The Importance of a Catalogue
- Samia

- 2 days ago
- 2 min read

So you have attended an exhibition, it has ended, done and gone. Yet you still ache for just one more glance, one more visit. In my last post, I said to revisit shows as many times as you like; what happens when the show concludes? How do we go back when something has left us behind?
Well, for starters, a show has not truly left us behind if we are still thinking about it days or weeks after it. It still exists in our mind's eye, in our camera roll, and in conversations with friends. In this case, you want more, more writing, more looking, more revisiting art. That is when an exhibition catalogue can be useful to you. Exhibition catalogues are sold by the art gallery showcasing the works, and the museum's gift shops. The library can even carry copies of the more famous shows, and some catalogues can get memorialized on the Internet Archive. Information you can get from an exhibition catalogue relating to an artwork is: artist name, name of the work, image of the work, dimensions, a little blurb about the piece and how it relates back to the exhibition’s theme.
Exhibition catalogues, are they useful?
Exhibition catalogues are a great resource to study for students, but they are just as valuable to those who are not students of art. Through an exhibition catalogue, one can practice looking.
Let’s go back to what I taught you in the last blog post, about looking at art. Now that the exhibition has come and gone, that does not mean we stop looking. Through the “MY VIEW, YOUR?” exhibition catalogue, we can take another look at the show’s work.
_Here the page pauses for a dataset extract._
DFT results

monoclinic Li$_{2}$SO$_{4}$; HSE06, of the electrons alone, at long wavelengths; birefringence magnitude 0.009; refractive index (RI) 1.461; vs experiment: size of the birefringence 0.01 (at 589 nm), refractive index 1.465 (at 589 nm, sodium D line)
ordered Cd$_{0.2}$Zn$_{0.8}$Se [I$\bar{4}$]; HSEsol, of the electrons alone, at long wavelengths; birefringence magnitude 0.002; refractive index (RI) 2.487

Within the catalogue, it details all the artworks by showcasing artists.
I am taken by one particular piece and wish to look at it more.
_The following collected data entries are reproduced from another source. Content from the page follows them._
When perovskite CaTiO3 with 6 La for Ca and 6 Al for Ti in 8 formula units (one quasi-random cell, stress-free, space group Amm2, pseudocubic axes a ≤ b ≤ c) is calculated with PBEsol on r²SCAN+rVV10 geometries (remark: not checked against measurements), the mean Born effective charge of Ca along a is 2.53 e, the mean Born effective charge of Ca along b is 2.84 e, the mean Born effective charge of Ca along c is 2.84 e, the mean Born effective charge of La along a is 4.29 e, the mean Born effective charge of La along b is 4.33 e and the mean Born effective charge of La along c is 4.33 e.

Calculated properties

r2SCAN+rVV10 predicts that acetic acid adsorbed on hydroxylated monoclinic HfO2(001), with 7.6 bridging OH per nm² (coverage 0.95 per nm², intact) (remark: not checked against measurements; at best metastable, as a reacted form is lower in r2SCAN+rVV10) has an E<sub>ad</sub> (negative values indicate attraction to the surface) of -1.39 eV.
LAK on r2SCAN geometries gives an O atom (bonded to 1 In and 2 Ga; 3.88 Å from the defect) at interstitial H (charge -1; as a hydroxyl; nearest metals In at 2.6 Å, In at 2.7 Å, In at 2.9 Å, Ga at 3.1 Å and In at 3.3 Å) in low-density a-InGaZnO<sub>4</sub> (ρ = 5.53 g/cm³) (remark: such values missed their lab check; a learned potential made the glass; metals trap two of the electrons, and in HSE06 such forms are almost never as stable as charge +1) a nuclear quadrupole coupling constant C_Q of ¹⁷O of 4.64 MHz.
ωB97M-V without VV10//ωB97X-D3(BJ) predicts that gaseous TeO2Br2 (name: dibromodioxotellurium) has a net dipole moment of 3.12 D.
r2SCAN+rVV10 gives pyridine adsorbed on Si0.5Ge0.5(100)-(2×1), with one Cl on each dimer atom (coverage 0.82 per nm², intact) (remark: not checked against measurements; one random arrangement of the alloy; a bond of the surface opens) an E<sub>ad</sub> (negative values indicate attraction to the surface) of -0.59 eV.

The practice of looking at art again.
Shamika Pierre’s Dream House (2024) remains the most striking to me. There, a faceless man mows the lawn while staring at the house across the street. The work is vibrant with colours: greens, whites, blues, and reds. The artist uses different materials such as ink, watercolour, coloured pencil and acrylic to achieve this hazy dream-like quality, almost like a fading memory of a dream. So striking, I still think about it now, with the show concluded, the only way I can revisit this beautiful piece is through the exhibition catalogue I have sitting on top of my drawer.
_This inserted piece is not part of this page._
Calculated properties

Crystal; Case; Theory; Minimum bond length from adsorbed-species carbon to surface ruthenium [Å]; Largest C-C bond length inside the adsorbate [Å]; Longest Ru-C bond length in the adsorbate [Å]
Ru(PhEt)(chd) adsorbed on Ru(0001) precovered with 7.5 O per nm²; 1.59 nm² cell, PhEt: ethylbenzene, chd: 1,3-cyclohexadiene; rev-vdW-DF2; 2.23; 1.54; 2.32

This time, the art is printed on glossy paper not behind a frame hanging on a gallery wall. This piece I can touch and linger on for as long as it delights me. I can look and look and look, and have my fill of it. Every visit changes my perspective, just like a memory, or a memory of a dream.
Dream House, the faceless man, what is his story? Is this the house he looks at the dream he is working towards? Are we meant to be him? What does the house represent to us, something tangible or elusive like success? Though I might not have gotten the meaning straightened out yet, there is a joy and security of knowing that I can pop open my catalogue whenever and take another look.